I’m not going to keep you in suspense, so here’s the bad news: “Though Unusual and Peculiar” isn’t necessarily as comprehensive and satisfying an ending to Extraordinary Attorney Woo as many might have been hoping for. Sorry about that.
Extraordinary Attorney Woo season 1, episode 16 recap
The good news, though, is that this show overall has really been quite something, a consistently enjoyable ride that uses its bumper-length finale to really wrap up the majority of its ongoing storylines in a sweet way. Sure, it doesn’t cover every base, but it covers enough not to undermine everything that came before. All told, at the time of writing, I think this is the best k-drama of the year.

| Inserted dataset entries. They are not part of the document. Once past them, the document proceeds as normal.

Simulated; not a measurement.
{"formula": "TlYCo2Cl8", "space_group": "R-3", "property": "band gap", "method": {"name": "HSE06, without phonons or spin–orbit coupling, but for the values that name the coupling", "program": "dft", "known_error": "In our tests on 44 magnetic insulators of 3d metals, HSE06 missed the measured gap, mostly an edge of absorption, by 0.7 eV on average, and was usually too wide."}, "notes": ["HSE06's band edges were sought on its k-mesh, at points where the ground state's bands lie at or near their edges, and where its own levels pointed to a narrower gap. So a place that symmetry doesn't fix is usually taken from those bands, and is only rough.", "Excitations within a partly filled d shell can absorb light far below this gap.", "That is with the moments along c, and is only an estimate, since a magnet's band edges may be other states in the two methods.", "Coordinates of k are in the reciprocal axes of the conventional cell.", "The remaining notes are on the crystal's structure and ground state.", "r²SCAN+U+rVV10 can choose the wrong magnetic order, or give one to a crystal that really has none."], "caution": "The crystal's structure or ground state is in some doubt; see the notes after the results.", "structure": {"cell": {"a": 6.307, "c": 27.042}, "sites": [["Tl", "3a", 0, 0, 0], ["Y", "3b", 0, 0, 0.5], ["Co", "6c", 0, 0, 0.2522], ["Cl", "6c", 0, 0, 0.3336], ["Cl", "18f", 0.0013, 0.3179, 0.1099]], "relaxed_in": "r²SCAN+U+rVV10 (U = 2.3 eV on Co)", "starting_structure": "a calculated one from the Alexandria database"}, "values": {"band_gap_eV": 4.32, "gap_type": "indirect, but nearly direct", "valence_top_at": "near k = (0.67, −0.36, 0.43)", "conduction_bottom_at": "zone-boundary point k = (0.5, 0, 0.5)", "least_direct_gap_eV": 4.35, "least_direct_gap_at": "near k = (0.67, −0.36, 0.43)", "band_gap_with_spin_orbit_eV": 4.31, "sizes_of_the_largest_moments_within_atomic_spheres_μB": {"Co": 2.57}}, "ground_state": {"method": "r²SCAN+U+rVV10", "program": "dft", "energy_above_hull_meV_per_atom": 78, "band_gap_eV": 3.22, "band_gap_with_spin_orbit_eV": 3.21, "magnetic_order": "antiferromagnetic", "kind_of_order_is_decided_in_this_method": false}, "notes_on_the_results": {"notes": ["The gap with spin–orbit coupling is HSE06's, less the 0.01 eV that the coupling takes from the gap in r²SCAN+U+rVV10 on this structure.", "The remaining notes are on the crystal's structure and ground state.", "The magnetic order is undecided, since the lowest states are too close to rank with confidence.", "The gap depends on the order: in r²SCAN+U+rVV10 and on the same k-points, another state, with a net moment of 6.0 μB per formula unit, has a gap that is 0.17 eV narrower."]}, "run_times": {"this_property": ["HSE06 single point with band energies (12 atoms, 25 k-points, bands at 4 k-points, spin-polarised): 64 s on 16 vCPUs (Intel Xeon)."]}}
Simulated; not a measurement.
{"formula": "ZrTe", "space_group": "P-6m2", "property": "core-level shift in X-ray photoemission", "of": {"line": "Te 3d", "reference": "NiTe₂, in space group 164"}, "method": {"name": "r²SCAN without spin–orbit coupling, with a core electron lifted to the Fermi level on one atom in a supercell of 54 atoms, and the valence electrons relaxed (ΔSCF). Our own script subtracts the reference crystal's result", "program": "VASP 6.6.1", "known_error": "In our tests on 43 lines of metals it missed the measured shifts by 0.3 eV on average, and Pd's and Pt's in intermetallics were about 0.6 too high."}, "notes": ["A positive shift is a higher binding energy than the reference's. The initial-state part is from the level's depth in the ground state, and the screening part is positive where the hole is screened less well than in the reference. Satellites, vibrations and surfaces are left out.", "The level's depth is from the crystal's own cell, and the screening part from two runs of the supercell with the same settings, with the hole and without. There the hole's atom is a species of its own, and the others may have softer PAW files.", "The reference was calculated at its measured structure."], "caution": "The crystal's structure or ground state is in some doubt; see the notes after the results.", "values": {"binding_energy_from_the_fermi_level_eV": 573.51, "binding_energy_shift_eV": 0.89, "initial_state_part_eV": 0.15, "screening_part_eV": 0.74, "counted_from": "the Fermi level", "reference_counted_from": "the Fermi level"}, "structure": {"cell": {"a": 3.806, "c": 3.869}, "sites": [["Zr", "1a", 0, 0, 0], ["Te", "1d", "1/3", "2/3", 0.5]], "relaxed_in": "r²SCAN", "starting_structure": "a measured one from the Crystallography Open Database"}, "ground_state": {"method": "r²SCAN", "program": "our DFT code", "energy_above_hull_meV_per_atom": 0, "magnetic_order": "none"}, "notes_on_the_results": {"notes": ["The remaining notes are on the crystal's structure and ground state.", "The ground state's bands, in r²SCAN, touch or overlap only slightly, and that functional can close a real gap."]}, "run_times": {"this_property": ["VASP, r²SCAN ground state with its core levels, 2 runs: 26 s (2 atoms, 5,100 k-points) and 87 s (3 atoms, 3,757 k-points) on 16 vCPUs (AMD EPYC).", "VASP, r²SCAN ΔSCF core-level binding energy from a ground state and a core-hole run, 2 runs (54 atoms): 8.6 min (3×3×3 k-mesh) and 10 min (25 k-points) on 16 vCPUs.", "Together these used 5.5 vCPU-hours.", "Its runs, timed or not, include those on its reference."]}}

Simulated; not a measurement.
{"formula": "BaCu4Ga2", "space_group": "I4/mcm", "property": "Bader charges", "method": {"name": "r²SCAN, with Bader's analysis of the density", "program": "our DFT code", "known_error": "In our tests on over 100 crystals, our DFT code's and VASP's mean charges of an element differed by 0.01 e in the median, and by about 0.3 e at most, in perchlorates, where our DFT code's match a calculation with all the electrons."}, "notes": ["A Bader charge is not an oxidation state: in a salt it's usually smaller, and in an alloy it also counts how the atoms share the space.", "Our own script averages the atoms' charges, and gives any maximum of the density on a bond between two like atoms of a non-metal or metalloid to those atoms.", "Electrons between the atoms, as in an electride, count as an atom's unless the density has a maximum there."], "values": {"mean_charges_e": {"Ba": 1.17, "Cu": -0.25, "Ga": -0.08}, "mean_basin_volumes_Å3": {"Ba": 24.7, "Cu": 14.8, "Ga": 17.8}}, "structure": {"cell": {"a": 8.01, "c": 7.446}, "sites": [["Ba", "4a", 0, 0, 0.25], ["Cu", "16l", 0.1352, 0.6352, 0.1614], ["Ga", "8h", 0.3423, 0.8423, 0]], "relaxed_in": "r²SCAN", "starting_structure": "a calculated one from the Alexandria database"}, "ground_state": {"method": "r²SCAN", "program": "our DFT code", "energy_above_hull_meV_per_atom": 73, "magnetic_order": "none"}, "run_times": {"this_property": ["Our DFT code, r²SCAN single point with Bader charges (14 atoms, 8×8×8 k-mesh): 88 s on 4 vCPUs (Intel Xeon)."]}}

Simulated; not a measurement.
{"formula": "La2Pt4Ga3Sn", "space_group": "P-4m2", "property": "Bader charges", "method": {"name": "r²SCAN, with Bader's analysis of the density", "program": "our DFT code", "known_error": "In our tests on over 100 crystals, our DFT code's and VASP's mean charges of an element differed by 0.01 e in the median, and by about 0.3 e at most, in perchlorates, where our DFT code's match a calculation with all the electrons."}, "notes": ["Sites are numbered by element in the order of the structure's list, and are given only where an element's atoms differ by 0.05 e or more.", "A Bader charge is not an oxidation state: in a salt it's usually smaller, and in an alloy it also counts how the atoms share the space.", "Our own script averages the atoms' charges, and gives any maximum of the density on a bond between two like atoms of a non-metal or metalloid to those atoms.", "Electrons between the atoms, as in an electride, count as an atom's unless the density has a maximum there.", "The values leave out spin–orbit coupling."], "structure": {"cell": {"a": 4.434, "c": 10.333}, "sites": [["La", "2g", 0, 0.5, 0.2446], ["Pt", "1a", 0, 0, 0], ["Pt", "1b", 0.5, 0.5, 0], ["Pt", "2g", 0, 0.5, 0.6395], ["Ga", "1c", 0.5, 0.5, 0.5], ["Ga", "2g", 0, 0.5, 0.8791], ["Sn", "1d", 0, 0, 0.5]], "relaxed_in": "r²SCAN", "starting_structure": "a calculated one from the Alexandria database"}, "values": {"mean_charges_e": {"La": 1.68, "Pt": -1.3, "Ga": 0.45, "Sn": 0.48}, "charges_of_unlike_sites_e": {"Pt1": -1.05, "Pt2": -1.05, "Pt3": -1.55, "Ga1": 0.38, "Ga2": 0.49}, "mean_basin_volumes_Å3": {"La": 21.4, "Pt": 24.6, "Ga": 14.2, "Sn": 19.0}}, "ground_state": {"method": "r²SCAN", "program": "our DFT code", "energy_above_hull_meV_per_atom": 5, "magnetic_order": "none"}, "run_times": {"this_property": ["Our DFT code, r²SCAN single point with Bader charges (10 atoms, 432 k-points): 48 s on 4 vCPUs (AMD EPYC)."]}}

That’s nice, isn’t it? In its acting, and especially its writing, Extraordinary Attorney Woo has never failed to impress on some level. The extra wiggle room here allows for the machinations of the ongoing Raon case to be swept under the rug without leaving the character drama idling, so it’s a decent balance all told.
Anyway, Raon. As we learned in the previous episode, the hacker was Tae Su-mi’s cybersecurity genius son, Sang-hyeon, who you know is smart because he has shelves full of Rubik’s cubes – they come with instructions! – and confesses to his mother almost immediately, though she implores him to keep shtum since she’s vying for a Ministry position. You know how it is.
Nevertheless, Sang-hyeon admits his involvement to Hanbada and records a confession to be used if necessary. By folding the development of this case into Young-woo’s personal life we actually manage to kill two birds with one stone, as a lot of development leads to Young-woo personally visiting Su-mi at Taesan and imploring her to allow Sang-hyeon to testify; to be the mother to him that she never was to Young-woo. A touching, great scene this, and amounts to something substantial, since Su-Mi is there to see Young-woo question him on the stand, and even steps down from the Ministry position.
Even at this latest of late stages, Extraordinary Attorney Woo pulls off, I’d say, the best interweaving of plot and character thus far in the season.
And it’s one among several satisfying character developments. Min-woo doesn’t betray Young-woo. Myeong-seok recovers. And, more crucially than anything else, Young-woo and Jun-ho don’t break up after all.
It’s that last one that’s really important, and while the outcome is a mite predictable, it was certainly satisfying. And don’t get me started on the ending scenes. I mean, I’m not an especially sentimental guy, but blimey, seeing Gwang-ho’s pride at Young-woo being given a full-time contract, and seeing the whole thing come full circle as Young-woo boards the subway, I was pretty choked.
And that’s what matters, isn’t it? Some loose ends or clipped arcs notwithstanding, Extraordinary Attorney Woo accomplished something that so much art fails to – it made you feel something.